2022-05-27
Round dancing during protests in Brest. Photo credit: belsat.eu

On 13 September 2020, the March of Heroes was held in Brest, one of the largest cities in Belarus, to protest against the rigged presidential election. During this protest rally, over a thousand people listened to music, sang songs, laughed, and danced a round dance – everything looked like a festival. Some time later, security forces arrived and started aggressively dispersing the people, firing a water cannon at them. Since then, Brest residents have called this intersection “waterboarding”, and a criminal case that was later opened against the protesters has been dubbed the “round dance” case. The “round dance” case hearings have been going on since January 2021. The defendants, charged with gross violation of public order, are being tried in groups.

Human rights activists call it one of the biggest politically motivated trials in the history of Belarus. There have already been 129 verdicts in the “round dance” case. Those convicted in the case received a combined total of 125 years of probation, more than 90 years of open prison, and about 14 years in prison. Some of the convicted have already served their time and have been released. Some of those convicted managed to flee abroad.

The latest trial was held on 17 May 2022. It has been the fastest trial of Brest protesters so far: it did not even last an hour. Andrei Ulasau and Yuliya Suvalka were sentenced to 3 years of probation.

It became known that two defendants in the sensational trial of Mikalai Autukhovich, in which 12 people are charged with arson and preparation of terrorist attacks, also stand accused in the “round dance” case.

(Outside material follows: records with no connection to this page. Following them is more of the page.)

Relaxed structures: TiAu2

Films of TiAu2 with (101) faces were cut to different thicknesses. Each has the bulk's composition, and bare surfaces. The in-plane lattice was held at the bulk's, and all atoms relaxed.

The (101) surface of TiAu2 (I4/mmm), 6.3 Å film, spin-polarized, relaxed in r2SCAN:
6
Lattice="4.9325 0.0136 0 -1.2036 3.2153 0 0 0 18.2884" pbc="T T F"
Au -0.387 1.688 6.438
Ti 2.471 2.758 7.738
Au 1.242 0.465 8.444
Au 3.778 1.414 9.844
Ti 1.346 2.337 10.55
Au 0.475 0.178 11.85

The (101) surface of TiAu2 (I4/mmm), 6.3 Å film, spin-polarized, relaxed in PBEsol:
6
Lattice="4.8705 0 0 -1.1973 3.1983 0 0 0 18.2884" pbc="T T F"
Au -0.198 1.749 6.535
Ti 2.506 2.761 7.597
Au 1.291 0.483 8.551
Au 3.661 1.371 9.738
Ti 1.249 2.291 10.692
Au 0.279 0.105 11.753

The (101) surface of TiAu2 (I4/mmm), 6.3 Å film, spin-polarized, relaxed in r2SCAN+D3(BJ)-ATM:
6
Lattice="4.9216 0.0153 0 -1.1998 3.205 0 0 0 18.2884" pbc="T T F"
Au -0.361 1.692 6.448
Ti 2.469 2.751 7.728
Au 1.243 0.465 8.457
Au 3.766 1.41 9.832
Ti 1.341 2.329 10.561
Au 0.449 0.168 11.841

The (101) surface of TiAu2 (I4/mmm), 9.5 Å film, spin-polarized, relaxed in r2SCAN:
9
Lattice="4.9325 0.0136 0 -1.2036 3.2153 0 0 0 21.4552" pbc="T T F"
Au -0.209 1.755 6.483
Ti 2.524 2.778 7.587
Au 1.295 0.485 8.547
Au 3.735 1.398 9.67
Ti 1.301 2.32 10.728
Au 0.071 0.027 11.785
Au 2.512 0.94 12.908
Ti 0.079 1.862 13.868
Au 2.811 2.885 14.972

The (101) surface of TiAu2 (I4/mmm), 9.5 Å film, spin-polarized, relaxed in PBEsol:
9
Lattice="4.8705 0 0 -1.1973 3.1983 0 0 0 21.4552" pbc="T T F"
Au -0.166 1.761 6.528
Ti 2.524 2.768 7.574
Au 1.311 0.491 8.568
Au 3.706 1.387 9.664
Ti 1.279 2.302 10.728
Au 0.049 0.018 11.791
Au 2.443 0.915 12.887
Ti 0.034 1.836 13.881
Au 2.723 2.843 14.927

The (101) surface of TiAu2 (I4/mmm), 9.5 Å film, spin-polarized, relaxed in r2SCAN+D3(BJ)-ATM:
9
Lattice="4.9216 0.0153 0 -1.1998 3.205 0 0 0 21.4552" pbc="T T F"
Au -0.2 1.752 6.495
Ti 2.512 2.767 7.59
Au 1.286 0.481 8.561
Au 3.722 1.393 9.675
Ti 1.299 2.313 10.728
Au 0.076 0.029 11.781
Au 2.513 0.941 12.895
Ti 0.087 1.859 13.865
Au 2.799 2.875 14.961

The (101) surface of TiAu2 (I4/mmm), 12.7 Å film, spin-polarized, relaxed in r2SCAN:
12
Lattice="4.9325 0.0136 0 -1.2036 3.2153 0 0 0 24.622" pbc="T T F"
Au -0.263 1.734 6.451
Ti 2.51 2.773 7.612
Au 1.269 0.475 8.515
Au 3.724 1.394 9.69
Ti 1.284 2.314 10.675
Au 0.076 0.028 11.819
Au 2.517 0.942 12.803
Ti 0.105 1.872 13.947
Au 2.597 2.805 14.932
Au 1.323 0.495 16.106
Ti 3.811 1.427 17.01
Au 1.652 2.451 18.171

The (101) surface of TiAu2 (I4/mmm), 12.7 Å film, spin-polarized, relaxed in PBEsol:
12
Lattice="4.8705 0 0 -1.1973 3.1983 0 0 0 24.622" pbc="T T F"
Au -0.194 1.751 6.533
Ti 2.499 2.759 7.583
Au 1.281 0.48 8.572
Au 3.682 1.378 9.69
Ti 1.266 2.297 10.705
Au 0.068 0.026 11.807
Au 2.489 0.932 12.815
Ti 0.094 1.858 13.917
Au 2.549 2.777 14.932
Au 1.276 0.478 16.05
Ti 3.731 1.397 17.039
Au 1.554 2.405 18.089

The (101) surface of TiAu2 (I4/mmm), 12.7 Å film, spin-polarized, relaxed in r2SCAN+D3(BJ)-ATM:
12
Lattice="4.9216 0.0153 0 -1.1998 3.205 0 0 0 24.622" pbc="T T F"
Au -0.249 1.734 6.47
Ti 2.501 2.763 7.616
Au 1.262 0.472 8.535
Au 3.711 1.389 9.698
Ti 1.279 2.306 10.682
Au 0.075 0.028 11.819
Au 2.512 0.941 12.803
Ti 0.108 1.867 13.94
Au 2.598 2.8 14.924
Au 1.325 0.496 16.087
Ti 3.808 1.426 17.006
Au 1.636 2.44 18.152

The (101) surface of TiAu2 (I4/mmm), 15.8 Å film, spin-polarized, relaxed in r2SCAN:
15
Lattice="4.9325 0.0136 0 -1.2036 3.2153 0 0 0 27.7888" pbc="T T F"
Au -0.266 1.733 6.448
Ti 2.504 2.77 7.598
Au 1.266 0.474 8.51
Au 3.719 1.392 9.673
Ti 1.279 2.312 10.673
Au 0.057 0.021 11.801
Au 2.506 0.938 12.823
Ti 0.087 1.866 13.894
Au 2.601 2.807 14.966
Au 1.321 0.495 15.988
Ti 3.829 1.433 17.115
Au 1.388 2.353 18.116
Au 0.112 0.042 19.279
Ti 2.603 0.975 20.191
Au 0.441 1.998 21.341

The (101) surface of TiAu2 (I4/mmm), 15.8 Å film, spin-polarized, relaxed in PBEsol:
15
Lattice="4.8705 0 0 -1.1973 3.1983 0 0 0 27.7888" pbc="T T F"
Au -0.176 1.757 6.53
Ti 2.514 2.764 7.572
Au 1.296 0.485 8.569
Au 3.696 1.384 9.682
Ti 1.277 2.301 10.7
Au 0.061 0.023 11.809
Au 2.481 0.929 12.837
Ti 0.081 1.854 13.894
Au 2.552 2.778 14.952
Au 1.299 0.486 15.98
Ti 3.756 1.406 17.089
Au 1.337 2.324 18.107
Au 0.064 0.024 19.219
Ti 2.519 0.943 20.217
Au 0.339 1.95 21.259

The (101) surface of TiAu2 (I4/mmm), 15.8 Å film, spin-polarized, relaxed in r2SCAN+D3(BJ)-ATM:
15
Lattice="4.9216 0.0153 0 -1.1998 3.205 0 0 0 27.7888" pbc="T T F"
Au -0.256 1.731 6.47
Ti 2.494 2.761 7.608
Au 1.258 0.471 8.533
Au 3.705 1.387 9.685
Ti 1.273 2.304 10.685
Au 0.055 0.02 11.807
Au 2.499 0.936 12.827
Ti 0.088 1.86 13.894
Au 2.598 2.8 14.962
Au 1.321 0.495 15.982
Ti 3.825 1.432 17.104
Au 1.392 2.348 18.104
Au 0.118 0.044 19.256
Ti 2.604 0.975 20.18
Au 0.432 1.989 21.319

These are businesswoman Iryna Melkher and her son Anton.

One of the previously convicted protesters, political prisoner Yuliya Laptanovich, will be tried again. According to the investigation, she disclosed information on who was involved in the criminal prosecution of her family for a compensation. In addition, her bank card was used to receive funds that she then distributed to the victims of repressions. She faces up to 7 years in prison. Her husband Ihar has been in prison for over a year. Yuliya and Ihar have three children waiting for them at home.